# CURT-Point: A Two-Stage Curriculum and Heuristic Gate for High-Precision Change-Point Detection

This repository contains the supplementary material for our ICLR 2026 conference paper submission, "Deep Stratigraphic inference: A Two-Stage Training Curriculum and Heuristic Gate for High-Precision Change Point Detection". The primary component is a self-contained tutorial notebook that demonstrates the core methodology of our proposed **CURT-Point** framework.

---

## ⚠️ Important Note on Reproducibility and Performance

Due to proprietary constraints of data extraction, we have only provided a representative snippet of Dataset C with the code submission in supplementary documents.The primary purpose of this submission is to provide **conceptual reproducibility** and to allow for the verification of our code and pipeline.

The included **tutorial notebook (`Tutorial_CURT_point.ipynb`)** and the **sample data (`sample_data/`)** are designed to execute our entire pipeline end-to-end without errors on a small scale.

**Key Points:**

*   The numerical results generated from running this notebook **will not match** the results in the paper.
*   Due to the extremely small size of the sample data, simpler models like the Heuristic-Based Method may appear to perform better within the notebook. This is an artifact of the low-data regime.
*   On the full, real-world datasets, as demonstrated conclusively in our paper's main results (Table 1), the **Two-Stage End-to-End model and our final Hybrid System are decisively superior.**


**Analysis of result on the sample dataset**
* In this case we see that the Heuristic baseline has performed better than the Two stage E2E method: The main reason is that the classification backbone on which the Two stage E2E is itself not a specialist. Since we do a soft-argmax in teh regression, its input which is clasiification logits, to give a more precise results. It is not the case in this senario as we have too little data to train it.

* However we see that out our Final model with Heuristic gate is able to get the best performance, by detecting the outlieres, as its recall is similar to the Heuristic and the median has decresed by half. This states that for clearly distributed classification logits, it provides more precises change-point.

---

## 🚀 Getting Started

The recommended way to explore our work is to open and run the `Tutorial_CURT_point.ipynb` notebook. It contains all the necessary source code for the models and training procedures, along with step-by-step explanations.

### 1. Environment Setup

The packages required for the project can be installed through pip installing core dependencies or running the `Install.ipynb` notebook.

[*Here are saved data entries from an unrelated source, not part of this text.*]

{"formula": "CN", "sg": "Pnnm", "xc": "DFT-PBEsol", "ΔE_f [eV per atom]": 0.2}
{"formula": "Sc12TiIn3", "sg": "P4/mmm", "case": "neutral antisite Ti on the Sc sublattice (Ti_Sc) (site 3 of 5), periodic cell with 32 atoms", "xc": "DFT-r2SCAN", "mean outward relaxation of the nearest neighbours around the defect [Å]": -0.063, "largest host-atom relaxation distance [Å]": 0.101}
{"formula": "Ta5Ti3C8", "sg": "C222", "case": "neutral Ti vacancy (site 2 of 2), 32-atom cell", "xc": "DFT-r2SCAN", "mean outward relaxation of the nearest neighbours around the defect [Å]": 0.061, "largest host-atom relaxation distance [Å]": 0.075}
{"formula": "Te2As2Se", "sg": "R-3m", "xc": "PBEsol+D3(BJ)", "elastic constant C13 [GPa]": 44.56, "elastic constant C33 [GPa]": 82.21, "elastic constant C44 [GPa]": 53.28, "polycrystalline Poisson's ratio ν (Hill average)": 0.244}
{"formula": "Si4CGe3(11-20) surface", "sg": "P3m1", "case": "t_film = 9.2 Å", "xc": "MACE-MPA-0 (machine-learned potential)", "surface formation energy [J m⁻²]": 0.5}
{"formula": "Be2Hf(11-20) surface", "sg": "P6/mmm", "case": "t_film = 3.8 Å", "xc": "DFT (LDA)", "work function Φ [eV]": 4.3}
{"formula": "Ag7Cu2(100) surface", "sg": "P-1", "case": "t_film = 19.2 Å", "xc": "HISS", "remark": "doubtful: a label or description may not fit the structure that was computed", "D(E) averaged from about 0.2 eV below to about 0.2 eV above E_F [states/eV per atom]": 0.211}
{"formula": "CaCoNi2Ga4(11-20) surface", "sg": "R-3m", "case": "t_film = 6.0 Å", "xc": "DFT-PBEsol", "surface formation energy [J m⁻²]": 1.4}
{"formula": "ordered TiMnCoGa0.5Al0.5", "sg": "P-4m2", "case": "neutral antisite Co on the Ti sublattice (Co_Ti) (site 2 of 2), 32-site supercell, all Δμ = 0 relative to the elemental phases", "xc": "DFT-PBEsol", "E_form [eV]": 1.3}
{"formula": "ordered Mg0.5Cd0.5S0.5Se0.5", "sg": "Cm", "xc": "r²SCAN-L", "remark": "doubtful: it includes the strain energy of another functional's geometry", "ΔE_f [eV per atom]": -1.1}
{"formula": "TaRuCoPt", "sg": "Pmmm", "case": "Ni substituting for Co, 1 in 8", "xc": "DFT-r2SCAN", "D(E) averaged from about 0.4 eV below to about 0.4 eV above E_F [states/eV per atom]": 0.644}
{"formula": "Li2H8AsPC2O6", "sg": "P2_1", "xc": "rVV10", "ΔE_mix vs. P21/c LiH4PCO3 and P21/c LiH4AsCO3 [meV atom⁻¹]": 0.816}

DFT results

[r2SCAN+rVV10] FrLuO₂ (R3̄m), (0001)-oriented surface: valence band maximum below the vacuum level = 2.22 eV
[r2SCAN] skutterudite-type nickel triphosphide: calculated bandgap energy = 0.00 eV
[r2SCAN] CePmN₂ (Fd3̄m): bulk elastic modulus = 135 GPa
[r2SCAN] Ir2Au4Be3 (I4/mmm): heat of formation = -0.34 eV per atom
[r2SCAN+rVV10] ordered CsTe₀.₇₅Se₀.₂₅ (Cmmm): heat of formation = -1.09 eV per atom
[r2SCAN] Mg₁₃In₄Al₁₂ (I4̄3m), (310)-oriented surface: surface energy = 0.72 J/m2
[r2SCAN] Ag₄Mg₈ZnAl₃Te₁₆ (Pm): magnetization M = 0.00 μ_B/atom
[r2SCAN] Lu₂BeO₄ (Pnma): magnetization M = 0.00 μ_B/atom
[r2SCAN] BeZnGe2As4 (P-42c), (111) surface: surface energy = 0.90 J/m2
[r2SCAN] Mn₃Rh₄Pd₂Ga₂Ge (P2₁/m): site magnetic moment (max.) = 4.01 μB, μ_0M_s = 0.92 T, magnitude of the spin polarisation P at the Fermi energy = 28 %, lowest energy among non-FM spin configurations, referenced to FM = 13 meV per magnetic atom
[r2SCAN+rVV10] ScZr5ZnSb (Immm): V/N = 21.0 A^3/atom
[r2SCAN] LiZn₂AlO₄ (Pmn2₁), (120)-oriented surface: surface energy = 1.15 J/m2
[r2SCAN+rVV10] CsTh2I5 (Pbcm) (remark: with spin-orbit coupling): E_compound − E_competing phases = 62 meV/atom
[r2SCAN] Ba₇Sr₁₆MgFe₁₆N₃₂ (Pm): heat of formation = -0.65 eV per atom
[rev-vdW-DF2] Sn₂As (R3̄m): density = 6.57 g/cc, E_compound − E_competing phases = 58 meV/atom, DOS at the Fermi level = 0.42 per eV per atom
[r2SCAN] SrY4O6 (Cmcm): shear modulus = 67 GPa, Young's modulus E = 172 GPa
[r2SCAN] Cu₄Te₂SeF (I4̄2m): heat of formation = -0.34 eV per atom
[r2SCAN] MnHf2N4 (Pnnm), neutral N vacancy, N-rich: energy of formation = -0.97 eV
[r2SCAN+rVV10] Na₂Ba₄O₅ (R3̄m): V/N = 18.4 A^3/atom
[r2SCAN+rVV10] Rb₂NiTe₂ (C2/m), (110)-oriented surface, no spin: surface energy = 0.31 J/m2
[r2SCAN] LuScPd (Pnma): shear modulus = 23 GPa, Young's modulus E = 64 GPa
[an optimally tuned hybrid (PBE-based)] zinc-blende cadmium selenide: tuned short-range exact-exchange mixing parameter = 31.9 %, spread Ω of the Wannier function used in the optimal tuning = 2.90 Å²
[r2SCAN] CaFeO4 (I41/amd): Wulff area fraction of the main facet family = 72 %, particle flatness (Wulff model) = 1
[r2SCAN] FePt2Cd (P4/mmm): site magnetic moment (max.) = 3.41 μB, μ_0M_s = 0.00 T, magnitude of the spin polarisation P at the Fermi energy = 0.00 %, lowest energy among non-FM spin configurations, referenced to FM = -24 meV per magnetic atom
[HSE06+D3] Ca₂Si (dicalcium silicide) (P6₃/mmc): calculated lowest direct bandgap = 0.89 eV, density = 2.01 g/cc, E_compound − E_competing phases = 576 meV/atom [lab value: Ca2Si (Pnma): band gap 0.9 eV (298 K, from conductivity slope or optical absorption edge, not stated which), density 2.12 g/cm³ (X-ray)]
[r2SCAN] CoPd (P4/nmm): V/N = 12.9 A^3/atom
[r2SCAN+rVV10] CdGa₂SiAs₄ (I4̄2m): heat of formation = -0.30 eV per atom
[r2SCAN] ScZrRu₂ (Fm3̄m), (331)-oriented surface: vacuum work function = 3.78 eV
[r2SCAN] LaTaOF₆ (P2₁): shear modulus = 23 GPa, Young's modulus E = 59 GPa
[r2SCAN+U] Mg₁₇Ni₁₈RhO₃₆ (C2/m): V/N = 9.2 A^3/atom
[r2SCAN] LaPrNi8Ru2 (Pmma), interstitial H (remark: 4f moments left out): H–host binding energy for a single guest atom = 0.13 eV, ΔV_rel(H_i) = 0.3 Å³, change in total cell magnetisation on addition of one hydrogen atom = -1.5 μB
[r2SCANh] Bi₃AlO₆ (Cc): calculated lowest direct bandgap = 4.04 eV, density = 8.04 g/cc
PBEsol predicts that the (100) surface of MgLa2Y in C2/m (10.5 Å film) has a surface energy of 0.92 J/m².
DFT results

* TlAgCd2Se2S2 (space group Fmm2): DFT-r2SCAN net spin moment 0.0 μB/atom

First-principles data

Compound & Space group & Method & Formation energy [eV/atom] \\
\hline
Tc$_{2}$NbSi & Fm$\bar{3}$m & r2SCAN & -0.50 \\
CuNa$_{2}$F$_{4}$ & P2$_{1}$/c & r²SCAN+rVV10 & -2.54 \\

DFT results

According to DFT (PBEsol), a thin film exposing the (110) face of FeAl (approximately 8 Å thick, with Rh on the outermost Al sites) has a WF of 4.70 eV.

According to rev-vdW-DF2, an isolated sheet of rhombohedral CrSiTe3 (space group R-3) (1L) has an energy of cleavage of 0.32 J/m².

At the rev-vdW-DF2 level, a sheet of PbSe (space group Cmcm) (2 layers) shows an electron affinity (EA) of 3.56 eV. Measurements on PbSe (Fm-3m) find an electron affinity of 4.2 eV.

At the rVV10 level, tetragonal ordered Hf0.5Zr0.5N (110) (space group P4/mmm) (t_film = 4.5 Å) shows a WF of 3.28 eV.

At the r2SCAN+rVV10 level, Al incorporated on the Sn sublattice (AlSn) in orthorhombic SnSe (space group Pnma) (dopant: Al, 12.5%) shows a total spin magnetic moment of the cell of 1 μB and a maximum spin magnetic moment on a single atom of 0.172 μB.

At the LAK level, a neutral vacancy on the S sublattice (VS) (site 4 of 4) in orthorhombic ordered W0.75Mo0.25S2 (space group Imm2) (24-atom cell, μ_i = μ_i(pure element)) (remark: doubtful: it includes the strain energy of another functional's geometry) shows a defect formation energy of 2.66 eV.

According to r2SCAN meta-GGA, the (110) surface of CsCl-type CsI (space group Pm-3m) (12.7 Å film) (remark: doubtful: it includes the strain energy of another functional's geometry) has a surface energy of 0.13 J/m².

At the PBE+D3(BJ) level, a sheet of InSb3SeTe5 (space group Pm) (1 layer) (remark: doubtful) shows an electron affinity (EA) of 4.60 eV.

At the DFT (PBEsol) level, a neutral Al vacancy in rhombohedral LaAlO3 (space group R-3c) (40-atom cell) shows a mean radial displacement of the defect's first coordination shell (positive outward) of 0.090 Å and a maximum host-atom displacement Δr_max of 0.130 Å.

At the MACE-MPA-0+D3(BJ) (machine-learned potential) level, rhombohedral Cd2HfGeO6 (space group R3) shows an incompressibility of 171 GPa.

According to DFT (PBEsol), rhombohedral Al2O3 (11-20) (space group R3m) (t_film = 7.5 Å) has a calculated band-gap energy of 3.21 eV. In the lab, bulk Al2O3 (α (corundum), R-3c) shows a band gap of 9.0 eV (approximate value).

According to PBE0@PBE, the (0001) surface of beta-Si3N4 (space group P63/m) (5.9 Å film) has an ionization potential (IP) of 7.43 eV.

### 2. Run the Tutorial Notebook

## Project Structure

*   `Tutorial_CURT_point.ipynb`: The main file containing all code, explanations, and a demonstration of the full training and evaluation pipeline on sample data.
*   `sample_data/`: A small, representative snippet of our most complex dataset (Dataset C) to ensure the notebook is runnable.
*   `Install.ipynb`: A pip requirements file.
*   `LICENSE`: License foe the code and data
*   `README.md`: This file.

## Core Dependencies

Our implementation relies on the following major libraries:

*   **PyTorch:** For building and training the neural networks.
*   **fastai:** For the high-level training loop and data loading abstractions.
*   **pandas:** For data manipulation and the rolling-mean heuristic.
*   **NumPy:** For numerical operations.
*   **matplotlib:** For plotting and visualizations.

---

## Data Availability

The full, curated datasets used in this study are proprietary and cannot be made publicly available. The raw data was sourced from public repositories maintained by the respective US states (Colorado, Wyoming) and the Norwegian Petroleum Directorate. The provided `sample_data/` is a small, anonymized snippet of the preprocessed Dataset C, intended solely for demonstrating the code's functionality.